Software Design Philosophy Overview

Software Design Principles

In general, a principle is a fundamental idea that serves as the basis of belief, behavior, or reasoning. A software principle is a high-level guideline that serves as the foundation for good software coding behaviors. Some of them can even be worded in commandment form: “Thou shalt not repeat thyself.”

Software design principles can be thought of general best-practices for approaching the act of actually writing code, and can be applied broadly to virtually any coding scenario. Let’s take a look at the term SOLID, which is an acronym for five distinct principles.

The Single Responsibility Principle (SRP) states that a software module should have exactly one responsibility. That is to say, any piece of a software system should do one thing, and only one thing. This helps to increase software cohesion by ensuring that unrelated functionality isn’t jumbled up together in an unintelligible mess (such as a God Object, which is an anti-pattern). It can also reduce the size of a software module simply by limiting its available scope. After all, the less a class or method does, the shorter it will be, and the easier it will be to understand it.

The Open-Closed Principle (OCP) states that a software module should be open for extension, but closed for modification. Some over-thinkers might interpret this to mean that, once shipped, code should be considered immutable and one should only ever add functionality (such as wrapper or extension classes) instead of doing things like fixing bugs. But that’s not the case: developer should always fix their bugs. The OCP is actually referring to how inheritance works within object-oriented software. Specifically, it says that types should be easily extendable (such as by adding new properties or fields through a subclass) without having to modify the original code. One way of achieving this is to use polymorphic types that derive from some abstract base class: the base class has its own immutable core implementation, and a required interface that derived types must implement. In simplistic terms, the OCP tends frowns upon sealed (C#) or final (Java) classes, since that precludes extension.

The Liskov Substitution Principle (LSP) is probably the least well-understood of the SOLID design principles. In textbook terms, it states that any reference to an object within a software system should be replaceable with an instance of a sub-type of that object without affecting the correctness of the software system. Put much more concisely: derived types should not violate the contracts of their base types. If a base type doesn’t require methods to be called in any order, then a derived type shouldn’t (this is actually called Temporal Coupling, an anti-pattern to be avoided). If a method on a base type doesn’t throw a given exception, then overrides of that method in derived types should not that exception either.
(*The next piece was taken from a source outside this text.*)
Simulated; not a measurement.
{"formula": "Mn2FeWO6", "space_group": "P1", "property": "magnetic ground state among collinear orders", "method": {"name": "r²SCAN+U (U = 1.7 eV on Mn, 2.5 eV on Fe and 3 eV on W)", "program": "dft", "known_error": "On oxides and halides with a U in our tests, it told rightly whether a magnet has a net moment or is an antiferromagnet in 158 of 184, missed measured ordered moments by 0.3 μB on average, and gave an order to 10 of 11 that really have none."}, "notes": ["The moments are spins alone, and a site's is that within a sphere whose radius is about 0.4 of its atom's shortest bond.", "A label such as Mn2 counts that element's sites, in the structure's order.", "The values with spin–orbit coupling rest on a further run, with no atom moved and the spins started along c. All the others leave it out.", "In our tests on oxides, the gap in r²SCAN with a U missed measured ones by 0.5 eV on average, and was about as often too wide as too narrow.", "With spin–orbit coupling a gap in r²SCAN+U is usually too narrow, so it needn't be nearer the real one than the gap without.", "With a U, an order of the d orbitals can distort a crystal far more than it really does."], "caution": "Some of these results are doubtful; see the notes after them.", "structure": {"cell": {"a": 5.286, "b": 5.292, "c": 5.53, "alpha": 117.43, "beta": 91.47, "gamma": 119.3}, "sites": [["Mn", "1a", 0, 0, 0], ["Mn", "1a", 0.4924, 0.9878, 0.4832], ["Fe", "1a", 0.7721, 0.5458, 0.3273], ["W", "1a", 0.2812, 0.5622, 0.8446], ["O", "1a", 0.0814, 0.7246, 0.1222], ["O", "1a", 0.1636, 0.7042, 0.6334], ["O", "1a", 0.3989, 0.4705, 0.1294], ["O", "1a", 0.5325, 0.4597, 0.6456], ["O", "1a", 0.6447, 0.0335, 0.1154], ["O", "1a", 0.9291, 0.1087, 0.6475]], "relaxed_in": "r²SCAN+U (U = 1.7 eV on Mn, 2.5 eV on Fe and 3 eV on W)", "starting_structure": "a calculated one from the Materials Project"}, "values": {"magnetic_order": "antiferromagnetic", "kind_of_order_is_decided_in_this_method": true, "net_moment_μB_per_formula_unit": 0.0, "site_moments_μB": {"Mn2": [4.17, -4.17], "Mn1": [4.11, -4.11], "Fe": [3.38, -3.38], "W": [0.05, -0.05], "O4": [0.04, -0.04], "O6": [0.04, -0.04], "O2": [0.05, -0.05], "O3": [0.03, -0.03]}, "with_spin_orbit": {"sizes_of_spin_moments_μB": {"Mn": 4.13, "Fe": 3.38}}, "without_it_on_the_same_k_points": {"sizes_of_spin_moments_μB": {"Mn": 4.14, "Fe": 3.38}}, "list_of_orders": [{"order": "the ground state's order (spins opposed in none of the Fe–Mn1 pairs at 3.12 Å, none of the Fe–Mn2 pairs at 3.13 Å, none at 3.16 Å and all of the Fe–Mn1 pairs at 3.42 Å)", "energy_meV_per_magnetic_atom": -26}, {"order": "spins opposed in all of the Fe–Mn1 pairs at 3.12 Å, none of the Fe–Mn2 pairs at 3.13 Å, none at 3.16 Å and all of the Fe–Mn1 pairs at 3.42 Å", "energy_meV_per_magnetic_atom": -24}, {"order": "spins opposed in none of the Fe–Mn1 pairs at 3.12 Å, none of the Fe–Mn2 pairs at 3.13 Å, all at 3.16 Å and all of the Fe–Mn1 pairs at 3.42 Å", "energy_meV_per_magnetic_atom": -21}, {"order": "Fe opposed to Mn (spins opposed in all of the Fe–Mn1 pairs at 3.12 Å, all of the Fe–Mn2 pairs at 3.13 Å, all at 3.16 Å and all of the Fe–Mn1 pairs at 3.42 Å)", "energy_meV_per_magnetic_atom": -10.1}, {"order": "parallel spins", "energy_meV_per_magnetic_atom": 0}]}, "measured": ["The measured magnetic order is antiferromagnetic, at low temperature, for the crystal whose published structure has space group R3 (Li et al., Advanced Materials, 2015).", "A real order can be non-collinear, or repeat over a longer distance than any of the few arrangements that are calculated."], "ground_state": {"method": "r²SCAN+U", "program": "dft", "energy_above_hull_meV_per_atom": 33}, "notes_on_the_results": {"notes": ["By their coarse meshes of k-points, the list's energies can be several meV off.", "The crystal's relaxation began in space group R3 with 10 atoms in the primitive cell, and didn't keep that symmetry.", "The lowest calculated mixture of competing phases rests on the fitted energy of Fe, with which that metal's compounds are usually off by 0.1 eV for each of its atoms, and seldom by over 0.3. Alloys and other metal-rich compounds of Fe are left out in r²SCAN+U, and one of them might lower the mixture.", "Spins are parallel out to 3.16 Å, and opposed in all of the Fe–Mn1 pairs at 3.40 Å and in all at 3.43 Å.", "This is the lowest state found from 32 collinear starts. The list's distances and energies, per Mn or Fe atom, are from rougher runs with fewer k-points, on the structure relaxed from parallel spins. With the two compared states relaxed and with the full k-points, this state lies 27 meV per Mn or Fe atom below parallel spins. The list leaves out further states, from −19.5 up.", "The electrons with a U may settle in several states, and this is the lowest that a search found in this cell. The orbitals with a U have less symmetry than the starting structure, and the atoms were free to follow. A run that starts from free atoms' orbitals, with high parallel spins, ends instead in a metal. Before DFT's relaxation, which may have begun from a structure that a learned potential had relaxed, that lies 64 meV per atom above the lowest state that a search of the orbitals finds."]}}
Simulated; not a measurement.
{"formula": "C16H15Cl2NO2S", "space_group": "P-1", "property": "refractive index and optical absorption", "method": {"name": "r²SCAN+rVV10 by independent particles, moved to HSE06's gap, without excitons, local fields, phonons or spin–orbit coupling", "program": "dft", "known_error": "In our tests on three crystals of molecules or rare-gas atoms the refractive index was 6 to 9% too high, partly because their relaxed cells are denser than the measured ones."}, "notes": ["Local fields, which are strong in a molecule or a molecular ion, would lower the index most along its bonds, and can halve the birefringence, though they hardly changed a carbonate's.", "The onsets rest on HSE06's gap, which is too narrow in such crystals, and leave out excitons, which lower a real edge and so take back much of that error, or reverse it. In our two tests, that gap lay 0.3 and 0.4 eV above the measured edge of absorption.", "Coordinates of k are in the reciprocal axes of the conventional cell.", "The remaining notes are on the crystal's structure and ground state.", "In a crystal of molecules, the gap in r²SCAN+rVV10 was typically 35 to 45% narrower than by G₀W₀ in our tests."], "structure": {"cell": {"a": 8.212, "b": 9.001, "c": 10.551, "alpha": 92.44, "beta": 100.12, "gamma": 92.24}, "sites": [["C", "2i", 0.0398, 0.4113, 0.3381], ["C", "2i", 0.1235, 0.6146, 0.6742], ["C", "2i", 0.1333, 0.9209, 0.1875], ["C", "2i", 0.1724, 0.1331, 0.5953], ["C", "2i", 0.2067, 0.2623, 0.6742], ["C", "2i", 0.2538, 0.1506, 0.1055], ["C", "2i", 0.2682, 0.1001, 0.5024], ["C", "2i", 0.2783, 0.0136, 0.1619], ["C", "2i", 0.3379, 0.3598, 0.6603], ["C", "2i", 0.3859, 0.4968, 0.7474], ["C", "2i", 0.3859, 0.2386, 0.081], ["C", "2i", 0.3991, 0.1969, 0.4879], ["C", "2i", 0.4263, 0.9474, 0.8301], ["C", "2i", 0.4335, 0.326, 0.5667], ["C", "2i", 0.4396, 0.9654, 0.1924], ["C", "2i", 0.4541, 0.8109, 0.8853], ["H", "2i", 0.037, 0.9916, 0.2115], ["H", "2i", 0.0708, 0.0572, 0.6066], ["H", "2i", 0.0794, 0.8522, 0.1014], ["H", "2i", 0.1254, 0.3745, 0.4194], ["H", "2i", 0.1315, 0.288, 0.7465], ["H", "2i", 0.1296, 0.1898, 0.0827], ["H", "2i", 0.1694, 0.8454, 0.2647], ["H", "2i", 0.2416, -0.0009, 0.4416], ["H", "2i", 0.3016, 0.985, 0.8063], ["H", "2i", 0.365, 0.3448, 0.0378], ["H", "2i", 0.4562, 0.466, 0.8395], ["H", "2i", 0.4738, 0.1714, 0.4154], ["H", "2i", 0.4664, 0.5717, 0.7038], ["H", "2i", 0.461, 0.8586, 0.2348], ["H", "2i", 0.463, 0.5993, 0.4429], ["O", "2i", 0.1407, 0.7852, 0.8999], ["O", "2i", 0.3343, 0.6077, 0.0153], ["N", "2i", 0.2416, 0.5754, 0.7768], ["S", "2i", 0.2837, 0.6974, 0.9069], ["Cl", "2i", 0.1289, 0.5021, 0.2266], ["Cl", "2i", 0.1956, 0.709, 0.5506]], "relaxed_in": "r²SCAN+rVV10", "starting_structure": "a measured one from the Crystallography Open Database"}, "values": {"refractive_index_at_long_wavelengths": 1.77, "electronic_permittivity": 3.13, "refractive_index_at_589_nm": 1.81, "refractive_index_at_589_nm_by_polarisation": {"at 21° from c": 1.71, "at 29° from b": 1.75, "at 33° from a": 1.96}, "birefringence_at_long_wavelengths": 0.223, "birefringence_at_589_nm": 0.256, "abbe_number": 25, "onset_of_direct_absorption_at_1_per_μm_eV": 4.77, "onset_above_band_gap_eV": 0.03, "onset_of_direct_absorption_at_10_per_μm_eV": 4.78, "direct_absorption_at_589_nm_per_μm": 0, "efficiency_of_an_ideal_solar_cell_0.5_μm_thick_by_direct_absorption_percent": 0.0}, "ground_state": {"method": "r²SCAN+rVV10", "program": "dft", "energy_above_hull_meV_per_atom": 267, "magnetic_order": "none"}, "notes_on_the_results": {"notes": ["Every transition is moved up by 0.85 eV, which makes the least direct gap 4.77 eV, as in HSE06. The band gap in HSE06 is 4.74 eV, and without phonons nothing is absorbed between the two.", "The transition across r²SCAN+rVV10's least direct gap, at a point near k = (0.04, −0.39, 0.28), is allowed: its Kane energy 2|p|²/m is 1.08 eV, as a mean over polarisations. That is summed over the 2 transitions within about 0.03 eV of the lowest.", "Some polarisation reaches 1 per μm at 4.77 eV, and at 5.17 eV all of them do, a spread of 0.40 eV. The first polarisation lies at 28° from a and the last at 34° from c, 57° apart. In between, the strongest absorption falls back to 0.50 per μm, at 5.10 eV.", "Up to 12 eV, the mean ε₂, smoothed by 0.1 eV, has peaks of 2.6 at 4.9 eV, 6.1 at 6.1 eV, 0.78 at 7.4 eV and 3.0 at 10.8 eV."]}, "run_times": {"this_property": ["HSE06 single point with band energies (74 atoms, 8 k-points, bands at 5 k-points): 63 s on 32 vCPUs (Intel Xeon).", "r²SCAN+rVV10 single point with independent-particle optics (74 atoms, 24 k-points, 298 bands, k·p interpolation between the k-points): 59 s on 16 vCPUs (Intel Xeon).", "r²SCAN+rVV10 single point with independent-particle optics (74 atoms, 24 k-points, 1 k-point for the optics, 113 empty bands): 38 s on 16 vCPUs (AMD EPYC).", "Together these used 59 vCPU-minutes."]}}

The Java programming language bakes this in at the compiler level with exceptions: methods must declare the exceptions they throw, and sub-types cannot throw exceptions not listed by the base type because they would be unexpected and uncaught by callers. The LSP also gives rise to some more complicated concepts in coding such as covariance and contravariance. C# bakes these into the language through the use of the “out” and “in” keywords (respectively) in generic interface declarations.

The poorly-named Interface Segregation Principle (ISP) is almost an extension of the SRP, and states that interfaces should be limited in scope that serve a cohesive purpose. In most object-oriented programming languages, concrete types are free to implement multiple interfaces. Owing to that, it should be preferred to have a large number of small interfaces than to have a small number of large interfaces, even if a single given type implements several interfaces. As with the SRP, this helps to drive up software cohesion by minimizing the potential for coupling unrelated concepts. It also eases the burden of implementation by ensuring that concrete types don’t have to consider more functionality than they intend to cover.

The Dependency Inversion Principle (DIP) states that software should not rely on concrete implementations, but should instead rely on abstractions. Please note that this has nothing to do with Dependency Injection, which is a software design pattern. DIP states that abstractions should not rely on details, but the other way around: details should rely on abstractions. For example, in an application, the business logic layer should not rely on the details of the repository layer. Rather, the business logic layer should declare the interfaces and abstractions it requires for retrieving data, and a separate repository layer should implement those interfaces and abstractions for a particular database. Note that the repository layer does not declare its own interface or abstraction: the business logic does that. This way, the business logic can be completely decoupled from the specific implementation of the repository layer. It need not know anything about the underlying technology, concrete types, project(s), solution, or even source code repository where the repository implementation exists. On the other hand, the repository layer needs to know about the business logic layer’s specific needs in order to properly meet those needs. Specific implementations can then be swapped out at will without needing to refactor the business logic. Rather than the consumer knowing details about the provider, the provider knows details about the consumer in order to properly provide. In this way, the dependency has been inverted.

The SOLID design principles here are general best-practices guidelines for how to write code. But this list is hardly exhaustive. There are plenty of other principles: General Responsibility Assignment Software Principles (GRASP) which aims to decouple code and drive up cohesion; Don’t Repeat Yourself (DRY) which aims to reduce copy-n-paste errors, as well as the number of places a bug has to be fixed; Keep It Simple, Stupid (KISS) which aims to eliminate the kind of grotesque implementations that arise from overthinking things; and many others.

Principles such as these can be applied daily to any and all software a developer may write. However, principles are not about specific implementation details. That’s what patterns are for.